■ Task item:
List every name that directly follows the word "property" at the start of an entry in the pybdt.ml reference text, in order of appearance.

Other allowed identifiers are np (Numpy) and scipy, in addition to anything specified in the names parameter.

get_subset(idx)

Get a subset of this dataset.

Parameters:

idx (array of bools) – The subset of samples to keep.

Returns:

pybdt.ml.Dataset.

property livetime

The livetime of this DataSet (or -1 if never specified).

property n_events

The number of rows in this DataSet.

property n_features

The number of columns in this DataSet.

property names

The names of the features stored by this DataSet.

to_dict()

Get a dictionary with all data from the DataSet.

class pybdt.ml.ErrorPruner(strength=None, _=None)

Bases: Pruner

Prune trees by eliminating the nodes which least improve the estimated error.

Warning

As of this writing, this pruning method is not yet well-tested and should be considered unsupported.

node_error(node)

The expected error of this node (affected by strength parameter).

Parameters:

node (DTNode.) – The node.

property strength

The pruning strength.

Once the pruning sequence is computed, this is the percentage (0-100) of the prune operations which are actually executed.

subtree_error(node)

The expected error of the subtree below this node.

Parameters:

node (DTNode.) – The node.

class pybdt.ml.Learner(_)

Bases: object

Train classification models.

train(signal_dataset, background_dataset)

Train using the given DataSets.

train_given_weights(signal_dataset, background_dataset, signal_weights, background_weights)

Train using the given DataSets and the given weights.

class pybdt.ml.Model(_)

Bases: object

Classify events based on some past training by a Learner.

Learners ultimately return Models upon training. The Model can be used to classify events using the score() methods.

property feature_names

The names of the event features used by this Model.

score(data, use_purity=False, quiet=False)

Obtain the score for a set of events.

Parameters:
  • data (DataSet or dict) – Either a DataSet or a DataSet initializer dict.

  • use_purity (bool) – Whether to use decision tree leaf purity information (as opposed to returning -1 or +1 for an individual decision tree).

  • quiet (bool) – Whether to suppress the progress bar.

This convenience method calls Model.score_DataSet(), Model.score_dict() or Model.score_event() as appropriate.

score_DataSet(ds, use_purity=False, quiet=False)

Obtain the score for a DataSet object.

Parameters:
  • ds (DataSet) – The dataset.

  • use_purity (bool) – Whether to use decision tree leaf purity information (as opposed to returning -1 or +1 for an individual decision tree).

  • quiet (bool) – Whether to suppress the progress bar.

Returns:

A numpy.ndarray of per-event scores.

score_dict(data, use_purity=False, quiet=False)

Obtain the score for a set of events.

Parameters:
  • data (dict) – A DataSet initializer dict.

  • use_purity (bool) – Whether to use decision tree leaf purity information (as opposed to returning -1 or +1 for an individual decision tree).

  • quiet (bool) – Whether to suppress the progress bar.

Returns:

A numpy.ndarray of per-event scores.

score_event(event, use_purity=False)

Obtain the score for a single event.

Parameters:
  • event (dict) – A mapping from variable names to float values.

  • use_purity (bool) – Whether to use decision tree leaf purity information (as opposed to returning -1 or +1 for an individual decision tree).

■ Information provided:
DFT results

Cd3Nd (Fm-3m) | PBEsol (remark: not the ground state) | mass density 8.648 g/cm^3 | mean nearest-neighbour distance 3.108 Å | unit-cell edge length a 7.178 Å | average bond length from Cd to its 8 closest atoms 3.108 Å [experiment: a = 7.182 Å (probably Fe3Al type (D0_3), originally reported as B32 structure)]
RbSnH (No. 40) | PBEsol | mass density 3.855 g/cm^3 | mean nearest-neighbour distance 2.116 Å | unit-cell edge length a 4.722 Å | b-axis lattice constant 13.48 Å | lattice constant c 5.555 Å | mean Rb-site bond distance (CN = 2) 2.731 Å
ordered Sn2Te2.5S0.5 (No. 12) | rVV10 | mass density 5.975 g/cm^3 | mean nearest-neighbour distance 3.005 Å | unit-cell edge length a 21.25 Å | b-axis lattice constant 4.258 Å | lattice constant c 7.452 Å | cell angle beta (conventional cell) 109.4 deg
Pt4TeS3Se4 (No. 8) | r²SCAN+D3(BJ) | mass density 8.799 g/cm^3 | mean nearest-neighbour distance 2.454 Å | unit-cell edge length a 10.54 Å | b-axis lattice constant 7.385 Å | lattice constant c 8.285 Å | cell angle beta (conventional cell) 129.4 deg
MgBiSbF8 (No. 8) | r²SCAN+D3(BJ) | mass density 5.457 g/cm^3 | mean nearest-neighbour distance 2.021 Å | unit-cell edge length a 9.526 Å | b-axis lattice constant 7.078 Å | lattice constant c 4.843 Å | cell angle beta (conventional cell) 109.1 deg
Cu7AgO4 (No. 12) | r2SCAN | mass density 6.247 g/cm^3 | mean nearest-neighbour distance 1.874 Å | unit-cell edge length a 14.19 Å | b-axis lattice constant 3.668 Å | lattice constant c 7.199 Å | cell angle beta (conventional cell) 118.9 deg
TaTiSi2As2 (No. 99) | r2SCAN | mass density 7.588 g/cm^3 | mean nearest-neighbour distance 2.597 Å | unit-cell edge length a 3.480 Å | lattice constant c 7.858 Å | mean Ti-site bond distance (CN = 9) 2.663 Å
MnVCo6In4 (C2/m) | PBEsol | mass density 9.406 g/cm^3 | mean nearest-neighbour distance 2.488 Å | unit-cell edge length a 8.480 Å | b-axis lattice constant 6.033 Å | lattice constant c 6.691 Å | cell angle beta (conventional cell) 108.6 deg
Sr2CdI6 (No. 12) | r²SCAN+rVV10 | mass density 4.568 g/cm^3 | mean nearest-neighbour distance 3.129 Å | b-axis lattice constant 4.546 Å | lattice constant c 10.63 Å | cell angle beta (conventional cell) 102.2 deg | mean Cd-site bond distance (CN = 6) 3.049 Å
Cs2HgPbSe4 (No. 82) | HSE06 | mass density 5.386 g/cm^3 | mean nearest-neighbour distance 2.902 Å | unit-cell edge length a 8.144 Å | lattice constant c 9.200 Å | mean Pb-site bond distance (CN = 4) 2.637 Å
MnReRh4Al6 (No. 139) | r2SCAN | mass density 8.389 g/cm^3 | mean nearest-neighbour distance 2.584 Å | unit-cell edge length a 4.199 Å | lattice constant c 18.30 Å | average bond length from Mn to its 8 closest atoms 2.625 Å | average bond length from Re to its 8 closest atoms 2.625 Å
Rb3AgBr2 (I4/mmm) | HSE06 | mass density 3.213 g/cm^3 | mean nearest-neighbour distance 3.494 Å | unit-cell edge length a 5.032 Å | lattice constant c 21.39 Å | mean Rb-site bond distance (CN = 6) 3.561 Å
Na2LiSe3 (No. 8) | r2SCAN | mass density 3.144 g/cm^3 | mean nearest-neighbour distance 2.608 Å | unit-cell edge length a 8.143 Å | b-axis lattice constant 15.18 Å | lattice constant c 5.652 Å | cell angle beta (conventional cell) 118.8 deg
TaW2S2Se4 (No. 156) | r²SCAN+rVV10 | mass density 8.428 g/cm^3 | mean nearest-neighbour distance 2.503 Å | unit-cell edge length a 3.347 Å | lattice constant c 18.86 Å | mean W-site bond distance (CN = 6) 2.518 Å
Ca3La3Rh3PdPt2 (No. 5) | r2SCAN | mass density 7.964 g/cm^3 | mean nearest-neighbour distance 2.867 Å | unit-cell edge length a 9.295 Å | b-axis lattice constant 11.17 Å | lattice constant c 5.781 Å | cell angle beta (conventional cell) 111.2 deg
HgGaAlTe2Se2 (No. 5) | r2SCAN | mass density 5.696 g/cm^3 | mean nearest-neighbour distance 2.521 Å | unit-cell edge length a 8.392 Å | b-axis lattice constant 11.29 Å | lattice constant c 6.011 Å | cell angle beta (conventional cell) 133.3 deg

■ Answer to the problem:
livetime, n_events, n_features, names, strength, feature_names